§ WORK ORDER:
Among the entries below, please repeat exactly and only the lines from the line containing "At the r2SCAN meta-GGA level, tetragonal Ta8W11SnBi" to the line containing "We ran hybrid", both lines included.

######

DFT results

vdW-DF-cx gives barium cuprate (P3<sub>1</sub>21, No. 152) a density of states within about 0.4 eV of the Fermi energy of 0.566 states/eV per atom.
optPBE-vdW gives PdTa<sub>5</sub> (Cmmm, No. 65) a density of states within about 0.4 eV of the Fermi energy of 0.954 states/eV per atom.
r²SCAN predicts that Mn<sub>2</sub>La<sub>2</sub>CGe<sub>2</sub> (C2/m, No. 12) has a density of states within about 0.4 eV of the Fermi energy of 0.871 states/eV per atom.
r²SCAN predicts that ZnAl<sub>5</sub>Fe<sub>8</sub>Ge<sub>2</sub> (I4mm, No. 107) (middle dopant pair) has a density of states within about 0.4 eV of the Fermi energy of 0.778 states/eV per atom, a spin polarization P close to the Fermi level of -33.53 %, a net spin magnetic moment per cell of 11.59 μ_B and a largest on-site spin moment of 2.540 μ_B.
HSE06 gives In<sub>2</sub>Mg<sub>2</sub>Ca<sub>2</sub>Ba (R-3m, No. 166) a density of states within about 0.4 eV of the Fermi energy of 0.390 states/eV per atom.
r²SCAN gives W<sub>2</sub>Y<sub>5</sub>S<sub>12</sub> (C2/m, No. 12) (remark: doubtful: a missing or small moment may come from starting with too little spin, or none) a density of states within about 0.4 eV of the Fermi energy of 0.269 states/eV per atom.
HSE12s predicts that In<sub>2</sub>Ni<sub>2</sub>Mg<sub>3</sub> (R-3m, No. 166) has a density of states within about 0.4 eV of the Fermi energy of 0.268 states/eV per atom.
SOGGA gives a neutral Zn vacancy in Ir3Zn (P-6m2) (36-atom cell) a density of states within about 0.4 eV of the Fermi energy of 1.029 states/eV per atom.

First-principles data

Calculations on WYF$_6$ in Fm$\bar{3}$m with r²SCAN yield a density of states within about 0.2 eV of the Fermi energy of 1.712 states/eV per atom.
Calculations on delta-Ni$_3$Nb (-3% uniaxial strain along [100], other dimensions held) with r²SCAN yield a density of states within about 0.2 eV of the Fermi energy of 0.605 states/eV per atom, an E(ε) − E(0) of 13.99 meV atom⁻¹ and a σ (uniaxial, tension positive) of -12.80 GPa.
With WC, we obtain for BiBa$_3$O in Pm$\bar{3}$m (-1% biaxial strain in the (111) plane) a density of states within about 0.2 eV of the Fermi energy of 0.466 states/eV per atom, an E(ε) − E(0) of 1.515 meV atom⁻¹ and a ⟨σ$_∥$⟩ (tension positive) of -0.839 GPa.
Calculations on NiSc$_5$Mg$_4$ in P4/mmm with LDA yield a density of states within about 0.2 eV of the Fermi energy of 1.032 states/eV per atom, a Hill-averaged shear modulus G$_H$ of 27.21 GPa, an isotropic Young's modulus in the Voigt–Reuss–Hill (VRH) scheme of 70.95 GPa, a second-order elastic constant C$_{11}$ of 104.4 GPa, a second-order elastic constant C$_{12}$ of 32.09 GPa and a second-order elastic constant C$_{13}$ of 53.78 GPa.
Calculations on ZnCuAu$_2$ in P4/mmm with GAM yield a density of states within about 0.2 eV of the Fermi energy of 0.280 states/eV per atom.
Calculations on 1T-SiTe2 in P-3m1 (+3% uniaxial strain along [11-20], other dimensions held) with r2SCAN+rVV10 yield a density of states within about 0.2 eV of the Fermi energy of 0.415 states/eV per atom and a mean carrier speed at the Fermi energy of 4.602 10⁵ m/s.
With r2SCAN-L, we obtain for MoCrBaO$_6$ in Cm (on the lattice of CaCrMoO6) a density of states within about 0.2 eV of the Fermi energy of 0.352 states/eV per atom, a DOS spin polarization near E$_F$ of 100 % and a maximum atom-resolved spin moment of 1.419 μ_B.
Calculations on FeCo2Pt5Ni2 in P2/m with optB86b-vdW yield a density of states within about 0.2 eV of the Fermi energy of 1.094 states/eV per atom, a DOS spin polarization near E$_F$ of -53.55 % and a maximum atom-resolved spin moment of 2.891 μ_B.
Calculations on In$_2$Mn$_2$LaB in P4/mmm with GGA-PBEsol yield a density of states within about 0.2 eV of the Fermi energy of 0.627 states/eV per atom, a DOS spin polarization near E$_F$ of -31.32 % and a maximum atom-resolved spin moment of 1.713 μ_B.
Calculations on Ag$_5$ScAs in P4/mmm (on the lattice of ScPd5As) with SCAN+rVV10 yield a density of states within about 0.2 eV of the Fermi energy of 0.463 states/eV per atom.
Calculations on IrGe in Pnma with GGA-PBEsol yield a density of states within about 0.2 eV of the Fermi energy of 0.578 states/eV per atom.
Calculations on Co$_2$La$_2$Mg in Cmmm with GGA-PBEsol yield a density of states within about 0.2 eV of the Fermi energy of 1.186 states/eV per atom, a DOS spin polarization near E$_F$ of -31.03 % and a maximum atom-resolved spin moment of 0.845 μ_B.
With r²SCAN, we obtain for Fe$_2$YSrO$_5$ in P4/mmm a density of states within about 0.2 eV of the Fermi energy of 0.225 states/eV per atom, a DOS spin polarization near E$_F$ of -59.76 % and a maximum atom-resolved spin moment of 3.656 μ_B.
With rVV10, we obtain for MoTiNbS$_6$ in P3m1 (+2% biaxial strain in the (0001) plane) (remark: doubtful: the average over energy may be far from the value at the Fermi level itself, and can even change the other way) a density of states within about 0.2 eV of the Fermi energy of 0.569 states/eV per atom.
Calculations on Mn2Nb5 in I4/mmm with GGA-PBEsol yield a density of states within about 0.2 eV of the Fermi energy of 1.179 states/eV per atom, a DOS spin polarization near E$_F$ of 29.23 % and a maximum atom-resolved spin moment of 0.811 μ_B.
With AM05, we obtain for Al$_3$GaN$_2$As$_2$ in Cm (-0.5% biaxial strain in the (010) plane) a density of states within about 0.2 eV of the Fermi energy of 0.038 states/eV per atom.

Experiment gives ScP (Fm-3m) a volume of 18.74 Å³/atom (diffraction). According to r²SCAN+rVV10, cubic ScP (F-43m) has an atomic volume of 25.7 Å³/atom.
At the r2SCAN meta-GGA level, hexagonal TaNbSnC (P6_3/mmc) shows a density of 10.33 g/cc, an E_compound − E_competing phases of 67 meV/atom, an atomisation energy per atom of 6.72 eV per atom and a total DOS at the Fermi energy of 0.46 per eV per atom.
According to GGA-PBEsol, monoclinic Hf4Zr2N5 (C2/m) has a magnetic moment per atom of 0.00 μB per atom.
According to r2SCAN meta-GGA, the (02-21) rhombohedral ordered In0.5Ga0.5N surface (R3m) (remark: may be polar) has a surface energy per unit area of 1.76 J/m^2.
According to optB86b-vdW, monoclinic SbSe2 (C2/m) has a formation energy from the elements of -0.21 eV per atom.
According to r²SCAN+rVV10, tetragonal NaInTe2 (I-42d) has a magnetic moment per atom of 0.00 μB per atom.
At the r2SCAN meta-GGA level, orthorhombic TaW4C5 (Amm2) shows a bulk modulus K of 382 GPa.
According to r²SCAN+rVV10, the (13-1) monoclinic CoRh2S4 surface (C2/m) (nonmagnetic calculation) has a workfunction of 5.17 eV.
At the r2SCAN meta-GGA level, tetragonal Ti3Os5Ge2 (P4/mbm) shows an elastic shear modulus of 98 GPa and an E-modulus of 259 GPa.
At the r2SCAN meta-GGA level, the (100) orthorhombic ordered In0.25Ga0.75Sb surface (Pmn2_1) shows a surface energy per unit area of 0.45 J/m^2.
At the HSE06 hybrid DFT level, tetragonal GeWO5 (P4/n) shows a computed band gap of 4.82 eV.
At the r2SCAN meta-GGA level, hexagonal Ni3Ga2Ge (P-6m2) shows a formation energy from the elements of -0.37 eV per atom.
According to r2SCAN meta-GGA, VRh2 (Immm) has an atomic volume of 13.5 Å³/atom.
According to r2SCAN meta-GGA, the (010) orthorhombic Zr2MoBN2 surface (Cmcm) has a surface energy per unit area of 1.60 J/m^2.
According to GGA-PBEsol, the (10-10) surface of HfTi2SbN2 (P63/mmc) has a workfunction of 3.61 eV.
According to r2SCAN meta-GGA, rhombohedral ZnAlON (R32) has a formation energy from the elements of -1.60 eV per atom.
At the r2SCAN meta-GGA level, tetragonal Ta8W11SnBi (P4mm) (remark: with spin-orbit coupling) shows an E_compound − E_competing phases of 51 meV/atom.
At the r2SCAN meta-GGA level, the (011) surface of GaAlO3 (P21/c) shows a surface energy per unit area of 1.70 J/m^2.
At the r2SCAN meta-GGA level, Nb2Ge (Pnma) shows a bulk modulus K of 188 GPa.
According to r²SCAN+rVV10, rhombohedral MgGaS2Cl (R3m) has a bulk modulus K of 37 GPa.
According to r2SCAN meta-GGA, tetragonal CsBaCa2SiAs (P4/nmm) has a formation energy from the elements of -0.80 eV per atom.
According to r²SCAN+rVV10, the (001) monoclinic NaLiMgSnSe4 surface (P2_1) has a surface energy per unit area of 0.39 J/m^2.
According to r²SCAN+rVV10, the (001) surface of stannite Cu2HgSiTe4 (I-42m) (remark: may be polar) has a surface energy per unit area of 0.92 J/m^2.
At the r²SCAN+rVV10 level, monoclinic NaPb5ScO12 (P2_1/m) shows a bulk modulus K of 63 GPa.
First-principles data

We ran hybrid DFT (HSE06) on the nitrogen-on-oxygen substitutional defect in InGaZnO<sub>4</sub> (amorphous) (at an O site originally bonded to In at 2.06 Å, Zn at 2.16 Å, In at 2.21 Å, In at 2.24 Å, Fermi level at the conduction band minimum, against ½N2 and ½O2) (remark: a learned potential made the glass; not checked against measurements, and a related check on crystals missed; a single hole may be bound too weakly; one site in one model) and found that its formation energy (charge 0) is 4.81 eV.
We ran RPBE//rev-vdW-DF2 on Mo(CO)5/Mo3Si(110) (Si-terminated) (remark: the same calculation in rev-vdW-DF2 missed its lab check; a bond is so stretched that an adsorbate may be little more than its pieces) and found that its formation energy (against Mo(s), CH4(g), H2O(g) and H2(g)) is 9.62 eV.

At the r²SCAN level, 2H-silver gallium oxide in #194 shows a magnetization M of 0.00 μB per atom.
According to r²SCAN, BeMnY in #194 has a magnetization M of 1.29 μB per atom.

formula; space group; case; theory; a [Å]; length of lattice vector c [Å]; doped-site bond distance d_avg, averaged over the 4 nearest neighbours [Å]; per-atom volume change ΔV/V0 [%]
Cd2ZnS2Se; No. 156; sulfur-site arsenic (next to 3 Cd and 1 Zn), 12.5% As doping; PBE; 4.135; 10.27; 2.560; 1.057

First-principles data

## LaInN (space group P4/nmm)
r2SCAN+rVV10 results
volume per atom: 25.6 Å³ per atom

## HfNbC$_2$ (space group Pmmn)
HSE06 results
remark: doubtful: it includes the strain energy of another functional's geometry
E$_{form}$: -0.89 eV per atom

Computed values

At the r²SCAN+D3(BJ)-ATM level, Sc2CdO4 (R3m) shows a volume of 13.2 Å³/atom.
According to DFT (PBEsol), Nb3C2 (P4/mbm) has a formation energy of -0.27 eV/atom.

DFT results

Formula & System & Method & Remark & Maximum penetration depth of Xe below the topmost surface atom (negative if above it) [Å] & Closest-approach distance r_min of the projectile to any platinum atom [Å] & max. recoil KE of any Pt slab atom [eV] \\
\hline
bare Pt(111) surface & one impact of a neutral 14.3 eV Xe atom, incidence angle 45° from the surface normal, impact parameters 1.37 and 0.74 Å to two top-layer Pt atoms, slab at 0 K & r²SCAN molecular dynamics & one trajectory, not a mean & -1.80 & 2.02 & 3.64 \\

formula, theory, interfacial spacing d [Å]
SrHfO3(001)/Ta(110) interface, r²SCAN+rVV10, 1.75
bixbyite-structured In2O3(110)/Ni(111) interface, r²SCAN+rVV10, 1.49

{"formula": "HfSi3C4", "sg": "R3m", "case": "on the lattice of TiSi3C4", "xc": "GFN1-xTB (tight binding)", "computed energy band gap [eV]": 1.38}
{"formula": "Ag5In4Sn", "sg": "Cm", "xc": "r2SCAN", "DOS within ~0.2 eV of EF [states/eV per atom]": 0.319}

######

§ EXERCISE OUTPUT:
At the r2SCAN meta-GGA level, tetragonal Ta8W11SnBi (P4mm) (remark: with spin-orbit coupling) shows an E_compound − E_competing phases of 51 meV/atom.
At the r2SCAN meta-GGA level, the (011) surface of GaAlO3 (P21/c) shows a surface energy per unit area of 1.70 J/m^2.
At the r2SCAN meta-GGA level, Nb2Ge (Pnma) shows a bulk modulus K of 188 GPa.
According to r²SCAN+rVV10, rhombohedral MgGaS2Cl (R3m) has a bulk modulus K of 37 GPa.
According to r2SCAN meta-GGA, tetragonal CsBaCa2SiAs (P4/nmm) has a formation energy from the elements of -0.80 eV per atom.
According to r²SCAN+rVV10, the (001) monoclinic NaLiMgSnSe4 surface (P2_1) has a surface energy per unit area of 0.39 J/m^2.
According to r²SCAN+rVV10, the (001) surface of stannite Cu2HgSiTe4 (I-42m) (remark: may be polar) has a surface energy per unit area of 0.92 J/m^2.
At the r²SCAN+rVV10 level, monoclinic NaPb5ScO12 (P2_1/m) shows a bulk modulus K of 63 GPa.
First-principles data

We ran hybrid DFT (HSE06) on the nitrogen-on-oxygen substitutional defect in InGaZnO<sub>4</sub> (amorphous) (at an O site originally bonded to In at 2.06 Å, Zn at 2.16 Å, In at 2.21 Å, In at 2.24 Å, Fermi level at the conduction band minimum, against ½N2 and ½O2) (remark: a learned potential made the glass; not checked against measurements, and a related check on crystals missed; a single hole may be bound too weakly; one site in one model) and found that its formation energy (charge 0) is 4.81 eV.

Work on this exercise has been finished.